Peruvian Libertarian Wins 2010 Nobel Prize for Literature
Hats off to "one of the Spanish-speaking world's most acclaimed authors and an outspoken political activist who once came close to being elected president of his tumultuous homeland," whose "gradual shift from the left toward an embrace of free-market capitalism has put him at odds with much of the hemisphere's intellectual elite" — Mario Vargas Llosa wins Nobel literature prize.
The article quotes Jonathan Galassi, head of Vargas Llosa's U.S. publisher, Farrar, Straus & Giroux, hailing him as "one of the world's greatest writers — an eloquent, unequaled champion of human freedom." It also reminds us the "famous incident in Mexico City in 1976, [when] Vargas Llosa punched out [Gabriel] Garcia Marquez, whom he would later ridicule as 'Castro's courtesan.'" One wonders if these are the only two Nobel laureates to have engaged in a fistfight.

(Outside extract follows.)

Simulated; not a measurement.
{"formula": "Ti5CN4", "space_group": "R-3m", "property": "shifts of the vibrations at Γ with pressure", "method": {"name": "harmonic modes at Γ, from force constants by perturbation theory in r²SCAN, in cells with 2% less and more volume, with the shape and atoms relaxed", "program": "The DFT code, with our own scripts for the modes and their slopes", "known_error": "In our only test on a metal, Sb, the slope was nearly twice the measured one, while in 14 insulators without moments, half of 62 measured slopes, all under 10 cm⁻¹ per GPa, were met within 0.4."}, "notes": ["A Grüneisen parameter is −d ln ν/d ln V, and a slope is that times the frequency over the bulk modulus, both at zero pressure and 0 K.", "In our tests, two codes' Grüneisen parameters differed by up to 0.15 for lines above 170 cm⁻¹, and mostly by up to 0.4 for those from 90 to 150, and none under 90 was compared. For a line near 90 cm⁻¹ that pressure softens fast, they were −5.9 and −4.4.", "In our tests on 20 non-magnetic metals in r²SCAN, 1.5 times the k-points along each axis changed the highest line's Grüneisen parameter by 3% or less in 18, and by 10 and 14% in the other two.", "The k-points can move a metal's low modes far: in our tests a denser mesh raised one by half in one metal, and made a large imaginary one real in another."], "caution": "Some of these results are doubtful; see the notes after them.", "structure": {"cell": {"a": 3.007, "c": 36.798}, "sites": [["Ti", "3a", 0, 0, 0], ["Ti", "6c", 0, 0, 0.1998], ["Ti", "6c", 0, 0, 0.3994], ["C", "3b", 0, 0, 0.5], ["N", "6c", 0, 0, 0.0988], ["N", "6c", 0, 0, 0.3001]], "relaxed_in": "r²SCAN", "starting_structure": "a calculated one from the Materials Project"}, "values": {"highest_mode_slope_cm-1_per_GPa": 3.0, "highest_mode_gruneisen_parameter": 1.3, "least_gruneisen_parameter_of_modes_from_50_cm-1": 1.28, "modes": [{"frequency_cm-1": 146, "symmetry": "Eu", "allowed_in": "infrared", "gruneisen_parameter": 2.3, "slope_cm-1_per_GPa": 1.1, "kinetic_energy_and_motion": "Ti 88%"}, {"frequency_cm-1": 153, "symmetry": "Eg", "allowed_in": "Raman", "gruneisen_parameter": 2.2, "slope_cm-1_per_GPa": 1.1, "kinetic_energy_and_motion": "Ti 87%"}, {"frequency_cm-1": 188, "symmetry": "Eu", "allowed_in": "infrared", "gruneisen_parameter": 3.13, "slope_cm-1_per_GPa": 2.0, "kinetic_energy_and_motion": "Ti 99%"}, {"frequency_cm-1": 215, "symmetry": "Eg", "allowed_in": "Raman", "gruneisen_parameter": 2.38, "slope_cm-1_per_GPa": 1.8, "kinetic_energy_and_motion": "Ti 99%"}, {"frequency_cm-1": 242, "symmetry": "A2u", "allowed_in": "infrared", "gruneisen_parameter": 1.39, "slope_cm-1_per_GPa": 1.2, "kinetic_energy_and_motion": "Ti 90%"}, {"frequency_cm-1": 250, "symmetry": "A1g", "allowed_in": "Raman", "gruneisen_parameter": 1.28, "slope_cm-1_per_GPa": 1.1, "kinetic_energy_and_motion": "Ti 88%"}, {"frequency_cm-1": 298, "symmetry": "A2u", "allowed_in": "infrared", "gruneisen_parameter": 1.72, "slope_cm-1_per_GPa": 1.8, "kinetic_energy_and_motion": "Ti 100%"}, {"frequency_cm-1": 376, "symmetry": "A1g", "allowed_in": "Raman", "gruneisen_parameter": 1.43, "slope_cm-1_per_GPa": 1.9, "kinetic_energy_and_motion": "Ti 100%"}, {"frequency_cm-1": 499, "symmetry": "Eg", "allowed_in": "Raman", "gruneisen_parameter": 2.12, "slope_cm-1_per_GPa": 3.6, "kinetic_energy_and_motion": "N 89%; stretches Ti–N"}, {"frequency_cm-1": 502, "symmetry": "Eu", "allowed_in": "infrared", "gruneisen_parameter": 2.13, "slope_cm-1_per_GPa": 3.7, "kinetic_energy_and_motion": "N 86%; stretches Ti–N"}, {"frequency_cm-1": 522, "symmetry": "A2u", "allowed_in": "infrared", "gruneisen_parameter": 2.07, "slope_cm-1_per_GPa": 3.7, "kinetic_energy_and_motion": "N 74%, Ti 22%; stretches Ti–N"}, {"frequency_cm-1": 533, "symmetry": "Eg", "allowed_in": "Raman", "gruneisen_parameter": 1.8, "slope_cm-1_per_GPa": 3.3, "kinetic_energy_and_motion": "N 97%; stretches Ti–N"}, {"frequency_cm-1": 535, "symmetry": "Eu", "allowed_in": "infrared", "gruneisen_parameter": 1.94, "slope_cm-1_per_GPa": 3.6, "kinetic_energy_and_motion": "N 87%; stretches Ti–N"}, {"frequency_cm-1": 548, "symmetry": "A1g", "allowed_in": "Raman", "gruneisen_parameter": 1.87, "slope_cm-1_per_GPa": 3.6, "kinetic_energy_and_motion": "N 88%; stretches Ti–N"}, {"frequency_cm-1": 559, "symmetry": "A2u", "allowed_in": "infrared", "gruneisen_parameter": 1.73, "slope_cm-1_per_GPa": 3.4, "kinetic_energy_and_motion": "N 83%; stretches Ti–N"}, {"frequency_cm-1": 588, "symmetry": "A1g", "allowed_in": "Raman", "gruneisen_parameter": 1.45, "slope_cm-1_per_GPa": 3.0, "kinetic_energy_and_motion": "N 100%; stretches Ti–N"}, {"frequency_cm-1": 622, "symmetry": "Eu", "allowed_in": "infrared", "gruneisen_parameter": 1.39, "slope_cm-1_per_GPa": 3.0, "kinetic_energy_and_motion": "C 91%; stretches Ti–C"}, {"frequency_cm-1": 676, "symmetry": "A2u", "allowed_in": "infrared", "gruneisen_parameter": 1.3, "slope_cm-1_per_GPa": 3.0, "kinetic_energy_and_motion": "C 80%, N 17%; stretches Ti–C"}], "bulk_modulus_GPa": 289, "percent_change_of_axes_for_1_percent_of_volume": {"a": 0.33, "c": 0.34}}, "ground_state": {"method": "r²SCAN", "program": "dft", "energy_above_hull_meV_per_atom": 11, "magnetic_order": "none"}, "notes_on_the_results": {"notes": ["If it's really a metal, free electrons largely hide the infrared lines.", "A separate calculation of its harmonic spectrum, by frozen waves, found no imaginary mode at its own wavevectors."]}, "run_times": {"this_property": ["r²SCAN relaxation in a fixed cell, 5 runs (10 atoms, 1,024 k-points): from 8 s (1 step) to 19 s (4 steps) on 16 vCPUs (Intel Xeon), summing to 72 s.", "r²SCAN DFPT Γ-point phonons with their ground state, 3 runs (10 atoms, 1,024 k-points): 12 to 26 min each on 16 vCPUs, summing to 63 min.", "Together these used 17 vCPU-hours."]}}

La Ciudad y los Perros, his first novel, and Los Cachorros are the only books I recall reading by him, although I have just pulled La Guerra del Fin del Mundo off the shelf where it has languished unread for years, and plan to hone my rusty Castilian on it.
"The Origins of International Law," the seventh chapter of Thomas E. Woods' How the Catholic Church Built Western Civilization, explains how in the aftermath of the Spanish conquest of the Americas, Francisco de Vitoria, noting the abuses he saw, came to the conclusion that "[t]he treatment to which all human beings were entitled... derives from their status as men rather than as members of the faithful in the state of grace," and concludes with this profound statement from the libertarian Mario Vargas Llosa:
- Father Las Casas was the most active, although not the only one, of those nonconformists who rebelled against abuses inflicted upon the Indians. They fought against their fellow men and against the policies of their own country in the name of the moral principle that to them was higher than any principle of nation or state. This self-determination could not have been possible among the Incas or any of the other pre-Hispanic cultures. In these cultures, as in the other great civilizations of history foreign to the West, the individual could not morally question the social organism of which he was part, because he existed only as an integral atom of that organism and because for him the dictates of the state could not be separated from morality. The first culture to interrogate and question itself, the first to break up the masses into individual beings who with time gradually gained the right to think and act for themselves, was to become, thanks to that unknown exercise, freedom, the most powerful civilization of our world.